The primary way to construct a system for zero-knowledge proofs is to use a very complicated mathematical puzzle or calculation. The prover can then provide part or all of the solution, without revealing anything about the method of arriving at the solution. It’s like giving the answer without the hacker knowing the question, and since the answer changes each time, the hacker has no way of knowing what the next correct answer is supposed to be. He needs to hack the question.

The problem with this method is that it is based on the complex puzzle. However, these systems are based on the assumption that a specific encoding system is difficult to decode. Increasing hardware and software technology is making it easier for hackers to decode these systems, rendering them impotent. The first country to achieve “quantum superiority” with a workable quantum computer will have the ultimate cybersecurity advantage, with a system that can potentially hack any security in the world.

Now we get to the news item – a potential zero-knowledge proof not based on an encoded system but based on the laws of physics, specifically relativity. The idea is that two systems with the same code will verify be able to prove the code (without giving away all the information – so zero-knowledge) faster than the two systems can communicate in order to cheat (presumably by a hacker). This is based on the relativistic concept that information can never ever travel faster than the speed of light. So far this principle has born out, and it is very likely that this is a fundamental law of the universe that can never be broken.

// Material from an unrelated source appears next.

-0.781]]}, "atoms_between_A": [["Li", 4.473, 9.167, 0.0], ["Al", 0.0, 0.0, 0.0], ["Al", 6.262, 11.331, 0.193], ["Al", 1.781, 2.173, 0.199], ["Al", 3.566, 4.364, 0.386], ["Li", 8.054, 13.528, 0.389], ["Al", 0.898, 15.725, 0.571], ["Al", 5.354, 6.561, 0.592], ["Li", 2.692, 17.908, 0.769], ["Al", 7.153, 8.742, 0.78], ["Al", 4.48, 1.754, 0.956], ["Al", 0.01, 10.914, 0.966], ["Al", 1.801, 13.103, 1.157], ["Li", 6.248, 3.935, 1.176], ["Al", 3.579, 15.279, 1.353], ["Al", 8.045, 6.113, 1.357], ["Al", 5.385, 17.478, 1.576], ["Li", 0.896, 8.305, 1.578], ["Al", 2.703, 10.477, 1.741], ["Al", 7.162, 1.312, 1.754], ["Li", 4.471, 12.65, 1.944], ["Al", 8.929, 3.485, 1.955], ["Al", 6.283, 14.842, 2.13], ["Al", 1.792, 5.686, 2.145], ["Li", 8.069, 17.041, 2.36], ["Al", 3.594, 7.875, 2.376], ["Al", 0.895, 0.886, 2.564], ["Al", 5.377, 10.042, 2.598], ["Li", 2.666, 3.063, 2.706], ["Al", 7.155, 12.203, 2.722], ["Al", 0.0, 14.402, 2.895], ["Al", 4.474, 5.241, 2.939], ["Al", 1.799, 16.62, 3.086], ["Li", 6.253, 7.444, 3.088], ["Al", 3.589, 0.473, 3.284], ["Al", 8.071, 9.613, 3.336], ["Li", 0.931, 11.802, 3.471], ["Al", 5.382, 2.631, 3.499], ["Al", 2.715, 13.974, 3.706], ["Al", 7.14, 4.838, 3.715], ["Li", 4.506, 16.163, 3.861], ["Al", -0.01, 6.977, 3.903], ["Al", 1.798, 9.177, 4.099], ["Al", 6.27, 0.008, 4.129], ["Li", 8.011, 2.176, 4.317], ["Al", 3.551, 11.322, 4.323], ["Al", 5.386, 13.517, 4.422], ["Al", 0.803, 4.341, 4.511], ["Li", 2.7, 6.538, 4.663], ["Al", 7.204, 15.736, 4.696], ["Al", -0.007, 17.927, 4.981], ["Al", 4.408, 8.77, 5.109], ["Al", 1.752, 1.78, 5.12], ["Al", 3.487, 3.898, 5.191], ["Al", 8.057, 13.083, 5.213], ["Li", 0.938, 15.323, 5.275], ["Li", 6.254, 10.909, 5.318], ["Al", 5.377, 6.217, 5.41], ["Al", 7.23, 8.32, 5.572], ["Al", 2.719, 17.565, 5.574], ["Li", 4.47, 1.375, 5.789], ["Al", 0.076, 10.53, 5.802], ["Al", 6.226, 3.588, 6.007], ["Al", 1.721, 12.709, 6.086], ["Al", 3.601, 14.94, 6.18], ["Al", 0.988, 7.844, 6.328], ["Al", 5.412, 17.057, 6.409], ["Al", 4.277, 12.386, 6.658], ["Li", 7.771, 5.927, 6.839], ["Li", 6.221, 14.396, 6.876], ["Al", 8.787, 3.044, 6.898], ["Al", 1.639, 5.236, 6.91], ["Al", 7.99, 16.764, 7.415], ["Al", 8.88, 14.243, 7.474], ["Al", 4.335, 4.893, 7.49], ["Al", 3.392, 7.436, 7.52], ["Al", 0.916, 0.567, 7.542], ["Li", 6.805, 1.003, 7.615], ["Al", 1.785, 16.274, 7.678], ["Li", 2.417, 10.19, 7.705], ["Li", 5.884, 8.493, 7.861], ["Al", 8.542, 9.229, 8.082], ["Al", 3.752, 0.045, 8.1], ["Li", 2.657, 2.751, 8.143], ["Li", 7.775, 11.901, 8.372], ["Al", 5.107, 11.074, 8.684], ["Al", 6.279, 3.667, 8.783], ["Al", 1.618, 12.787, 8.933], ["Li",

If you have two systems that are far enough away (and this does not have to be that far, just 60 meters), they can calculate faster than they can communicate even in theory. The zero-knowledge proof system used in these experiments is the three color problem. Let’s say you have dots that can be one of three colors, and these dots (nodes) are connected in some network pattern. The problem is to make sure that no two nodes of the same color are connected. The prover can demonstrate to the verifier that it has a solution to a particular three-color puzzle by indicating the color of specific nodes. One puzzle can contain millions of nodes and connections, creating a problem impossible to solve by conventional computers (although potentially solvable by a powerful enough quantum computer, but that is not an issue for now). This is a zero-knowledge solution because the prover does not have to provide the entire puzzle solution. They can just demonstrate knowledge of a subset of pairs, enough to make it essentially impossible to guess but not enough to give away the entire code. Because the systems are far enough away, there is no way for a hacker to get the information from the verifier in time.

This sounds pretty secure, and may be the next thing in cybersecurity. Of course the “unhackable” system is akin to the “unsinkable” ship. Such claims often prove ironic. Rather, we need to look at cybersecurity as an arms race. We need to keep one step ahead of the hackers, but at no point do we have a forever unhackable system.

Hopefully this process will work and give another layer of security for a while. But the bigger picture is that we need to invest a great deal more money and resources into cybersecurity. The breaches of major companies and utilities over the last year prove this is a serious problem, and we ignore it at our own peril.